Over time, automated vehicles look likely to transform the existing model of car ownership. Rather than a car being an asset we own, many of us will see car transport as a service – we will summon a driverless car with our smartphone, pay for its use, and then let it go on its way.
I encountered another example of innovation in the transport sector recently, when I visited a logistics company in Brisbane which operates a large fleet of trucks. Each of the vehicles in the fleet is fitted with a Navman GPS device.
The device collects and transmits data from the vehicle back to the firm’s head office in real time. Fleet managers are alerted when drivers are speeding, braking harshly or cornering aggressively.
In addition to safety, there are a range of productivity benefits provided by these devices. For example, fleet managers can monitor where their vehicles are, how often they stop and which routes are more congested.
This technology is used by many large operators in the transport sector. Clearly there is significant potential to improve the overall operation of our road network through the use of such data on a system-wide basis, for example to inform investment decisions.
I have spoken about liberalisation of markets in infrastructure sectors such as telecommunications and aviation. Roads is a sector which is still characterised by a relatively unsophisticated market structure, and less of a customer focus than other sectors.
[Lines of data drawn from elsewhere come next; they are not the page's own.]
Calculations on Co replacing Fe (Co_Fe) in Zr5FeSb3 (space group P63/mcm, hexagonal) (1 out of 4) with HSE06 hybrid DFT (remark: doubtful) yield a total magnetic moment per cell of 7.936 μB.

Calculations on P replacing O (P_O) (3-fold site) in CsOsNO3 (space group Pnma, orthorhombic) (1 out of 12) with DFT (PBEsol) yield a total magnetic moment per cell of 1 μB and a maximum atom-resolved spin moment of 0.374 μB.

With r2SCAN meta-GGA, we obtain for F substituting for O in Sr3CaIrO6 (space group R-3c) (1 in 24) a total magnetic moment per cell of 3 μB and a maximum atom-resolved spin moment of 0.511 μB.

Calculations on Cd replacing Cu (Cd_Cu) in CuBC4N4 (copper(I) tetracyanoborate) (space group P-43m, cubic) (1 out of 4) with N12 (remark: doubtful: the moment doesn't fit the electron count, so bands are partly filled on this k-mesh) yield a total magnetic moment per cell of 0.794 μB and a maximum atom-resolved spin moment of 0.031 μB.

With r2SCAN meta-GGA, we obtain for Ni replacing Ge (Ni_Ge) in α-quartz germanium(IV) oxide (1 out of 9) a total magnetic moment per cell of 4 μB and a maximum atom-resolved spin moment of 2.096 μB.

With DFT-LDA, we obtain for a neutral interstitial H atom (H_i) in seligmannite CuPbAsS3 (24 atoms per supercell) (remark: doubtful: a missing or small moment may come from starting with too little spin, or none) a total magnetic moment per cell of 0.000 μB and a maximum atom-resolved spin moment of 0.000 μB.

With r2SCAN meta-GGA, we obtain for Pb replacing Al (Pb_Al) in AgAlSiS4 (space group I-4, tetragonal) (1 out of 5) a total magnetic moment per cell of 0.999 μB and a maximum atom-resolved spin moment of 0.128 μB.

Calculations on Cd replacing Ga (Cd_Ga) (site 2 of 2) in Rb2LiGaF6 (space group R-3m, rhombohedral) (1 out of 4) with r²SCAN+D4 yield a total magnetic moment per cell of 1 μB and a maximum atom-resolved spin moment of 0.193 μB.

With r2SCAN meta-GGA, we obtain for Cr replacing vanadium (Cr_V) in a sheet of HfZrVS6 (1 out of 4) (remark: doubtful: the moment doesn't fit the electron count, so bands are partly filled on this k-mesh) a total magnetic moment per cell of 5.153 μB and a maximum atom-resolved spin moment of 2.817 μB.

Calculations on Se replacing Br (Se_Br) (site 2 of 3) in CsRbLi2Br4 (space group Amm2, orthorhombic) (1 out of 16) with r²SCAN+D3(BJ) yield a total magnetic moment per cell of 1 μB and a maximum atom-resolved spin moment of 0.627 μB.

With r2SCAN meta-GGA, we obtain for a neutral C vacancy (site 6 of 8) in Ti3Si5C8 (space group Pm) (32-atom cell) (remark: doubtful: the moment doesn't fit the electron count, so bands are partly filled on this k-mesh) a total magnetic moment per cell of 1.25 μB and a maximum atom-resolved spin moment of 0.209 μB.

Calculations on Ag substituting for Cd in CdZnO2 (space group Pna21) (1 in 8) with optB86b-vdW yield a total magnetic moment per cell of 1 μB and a maximum atom-resolved spin moment of 0.278 μB.

With r2SCAN meta-GGA, we obtain for a neutral Tl vacancy (V_Tl) in Fr2TlTaO4 (space group Imm2, orthorhombic) (32 atoms per supercell) a total magnetic moment per cell of 1 μB and a maximum atom-resolved spin moment of 0.168 μB.

Calculations on Re replacing Ga (Re_Ga) in InGaZnO4 (indium gallium zinc oxide) (space group R3m, rhombohedral) (1 out of 4) with r2SCAN meta-GGA yield a total magnetic moment per cell of 3.969 μB.

Calculations on a neutral Se vacancy (V_Se) (6-fold site) in SrCaMnSe3 (space group Cmcm, orthorhombic) (36 atoms per supercell) with DFT (PBEsol) (remark: not the ground state) yield a total magnetic moment per cell of 30 μB and a maximum atom-resolved spin moment of 4.134 μB.

Calculations on Re replacing Ge (Re_Ge) in cristobalite-like germanium(IV) selenide (space group I-42d, tetragonal) (1 out of 10) with Hartree-Fock yield a total magnetic moment per cell of 1 μB and a maximum atom-resolved spin moment of 1.175 μB.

According to vdW-DF3-opt2, ScPt2Cu [I4/mmm] has an enthalpy of formation of -0.88 eV atom⁻¹.
According to CHGNet 0.3.0 (machine-learned potential), PdNb2 [P4/nmm] (under an applied pressure of 2 GPa) has a mean atomic volume of 17.1 Å^3/atom.
According to MS-B86bl, V3ZnCu [I4mm] has an enthalpy of formation of -0.01 eV atom⁻¹.
At the r2SCAN+rVV10 level, monoclinic nickel tungstate ((010) in-plane biaxial strain of +1.5%) (remark: not the ground state) shows a net magnetization of 0.33 μB per atom.
At the HSEsol level, PtTe5 [P2/m] ([010], [100] shear strain component = +2.25%) shows a computed band gap of 0.00 eV.
According to optB88-vdW, MnV2 [I4/mmm] ((110) in-plane biaxial strain of -1%) has a mean atomic volume of 12.1 Å^3/atom.
At the MGGAC level, Cu2PdFe [P4mm] (ε_[100] = +1%, uniaxial) shows an electronic density of states near the Fermi level (within about 0.2 eV) of 0.511 states/eV per atom, a mean Fermi speed of 4.820 10⁵ m/s, a spin polarization near the Fermi level of -45.83 % and a maximum local spin moment of 3.199 μ_B.
According to HSE, ordered Sn0.125Ge0.625Si0.25 [Pmm2] has a computed band gap of 0.52 eV.
At the PET-OMat-S (machine-learned potential) level, CGe7 [Pmm2] (remark: without LO-TO splitting) shows a top zone-centre optical mode of 568 cm^-1.
According to PET-MAD-S 1.6 (machine-learned potential), Zr6CN5 [P-31m] has an elastic modulus C44 of 129.6 GPa, a Hill-averaged Poisson ratio of 0.229, a speed of sound (longitudinal, polycrystalline) of 7.911 km/s, a transverse elastic wave velocity in the polycrystal of 4.689 km/s and a θD from the mean sound velocity of 672.0 K.
At the AM05 level, TiHgCu2S4 [I-42m] shows an enthalpy of formation of -0.58 eV atom⁻¹.
According to r²SCAN, AlPt2CaSr [Imm2] has an enthalpy of formation of -1.00 eV atom⁻¹.
At the r²SCAN level, NbNiPt [C2/c] shows a unit-cell edge length a of 4.717 Å, a unit-cell edge length b of 8.185 Å, a c-axis length of 4.767 Å, a calculated density of 13.31 g/cm^3, an avg. NN distance rNN of 2.682 Å and a β (conventional cell) of 109.9 degrees.
According to GGA-PBEsol, IrLiSe2 [R-3m] (remark: doubtful: two programs disagree under PBEsol) has a static εr of 36.6.
At the PET-OMat-S (machine-learned potential) level, RhTi2N [R-3m] shows an enthalpy of formation of -1.22 eV atom⁻¹.
At the r2SCAN+SOC level, Sc3Zn4Si2 [P-62m] shows an enthalpy of formation of -0.61 eV atom⁻¹.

Simulation summary

At the LDA level, the (10-10) surface of CaTaN2 (R-3m) (9.1 Å film) shows a work function φ of 3.4 eV.
At the PBEsol level, Pt substituting for Ru (site 4 of 4) in Ru4Co7Ni (P3m1) (8.33% Pt) shows an average DOS within approximately ±0.4 eV of the Fermi level of 1.159 states/eV per atom, a spin polarisation near the Fermi level of -18.17 %, a M_tot per cell of 29.41 μB and a highest spin magnetic moment among all atomic sites of 1.731 μB.
At the HSE06 level, triclinic Ga4Al2PSb2As3 (P1) shows a calculated band-gap energy of 1.3 eV.
At the HSEsol level, hexagonal LaIrZn (P-6m2) shows an average DOS within approximately ±0.2 eV of the Fermi level of 0.425 states/eV per atom and a mean Fermi speed of 4.680 10⁵ m/s.
According to AM05, Ta5W3 (P4/mmm) has an average DOS within approximately ±0.4 eV of the Fermi level of 0.909 states/eV per atom.
According to r2SCAN, substitutional N on the C site (N_C) in tetragonal Ti2C (I4_1/amd) (1 of 8 replaced) has an average DOS within approximately ±0.4 eV of the Fermi level of 0.499 states/eV per atom.
According to MS2, a (110)-oriented surface of rock-salt SrS (film thickness 6.3 Å) (remark: doubtful: it includes the strain energy of another functional's geometry) has a surface energy σ of 1.0 J/m^2.
At the HSE06 level, substitutional Cd on the Bi site (Cd_Bi) in trigonal PdSn6Bi2 (P31m) (1 of 6 replaced) (remark: doubtful: it includes the strain energy of another functional's geometry) shows a ΔE_sub of -0.1 eV.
Simulation summary

We ran PBEsol on hexagonal Laves phase PuOs2 (+2.25% shear strain between [1-100] and [11-20]) and found that its total magnetic moment per atom is 1.5 Bohr magnetons per atom. When OsGa2 [Fddd] is calculated with r2SCAN, the ΔE_f is -0.2 eV/atom. When Mn2Pt2Ni7 [C2/m, #12] is calculated with PET-OMat-S (machine-learned potential), the bulk elastic modulus is 175 GPa. When B2 VRu [Pm-3m] (+2.4% uniaxial strain along [111]) is calculated with r2SCAN, the a-axis length is 2.995 angstrom, the D_calc is 9.399 g/cm³, the average nearest-neighbour interatomic distance is 2.576 angstrom, the d_min(Ru–first shell) is 2.576 angstrom, the longest Ru–neighbour distance in the first coordination sphere is 2.648 angstrom and the mean transverse strain ε_trans is -0.760 %. As measured, unstrained VRu (Pm-3m) has a = 3.003 Å (polycrystal, X-ray diffraction). We ran r2SCAN on Ag3Cu [Pmmn, #59] and found that its ΔE_f is 0.1 eV/atom. We ran PET-OMAD-S+D3(BJ) (machine-learned potential) on Y5Sc3As2P6 [R-3m] and found that its volume per atom is 20 Å3/atom. When SiTe [P63mc] is calculated with LDA, the volume per atom is 29 Å3/atom. We ran rVV10 on C20H17ClN2O4 [P1, #1] (at 2 GPa) and found that its computed bandgap is 3.0 eV. When ScTa6Nb2 [P-3m1, #164] is calculated with SCAN+rVV10, the computed bandgap is 0.0 eV. We ran r²SCAN+D4 on RbMg4Sb3 [P4/mmm] (+0.5% uniaxial strain along [001]) and found that its volume per atom is 31 Å3/atom. When KS [P63/mmc, #194] (started as NiAs type) is calculated with optB88-vdW, the mean density of states in a window of roughly ±0.2 eV centred on E_F is 1.192 states/eV per atom, the average Fermi velocity is 2.648 10⁵ m/s and the energy relative to the P-62m phase is 487.4 meV atom⁻¹. We ran r2SCAN on In3Al2As5 [R3m] (on the lattice of In3Al2Sb5) and found that its optical reflectance for 589 nm light is 41.15 %, its real refractive index (589 nm) is 3.607, its optical constant k at λ = 589 nm is 1.814, its real refractive index (193 nm) is 0.956 and its optical constant k at λ = 193 nm is 2.050.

The Harper Review into Australia’s Competition Policy last year recommended a move towards cost-reflective road pricing. In responding to the review, the Government has committed to accelerate work with states and territories on heavy vehicle road reform and to investigate the benefits, costs and potential next steps of options to introduce cost reflective road pricing for all vehicles.
Conclusion
Let me conclude, by thanking the various global universities for organising this important symposium.
These are indeed exciting times for infrastructure in which technology has the potential to deliver significant benefits for users.
During this time of rapid technological change, policymakers will inevitably grapple with their role in facilitating innovation in infrastructure.
I believe Government’s role should be guided by the principle that encouraging competition and the introduction of market structures is likely to be a powerful tool to encourage customer-led innovation.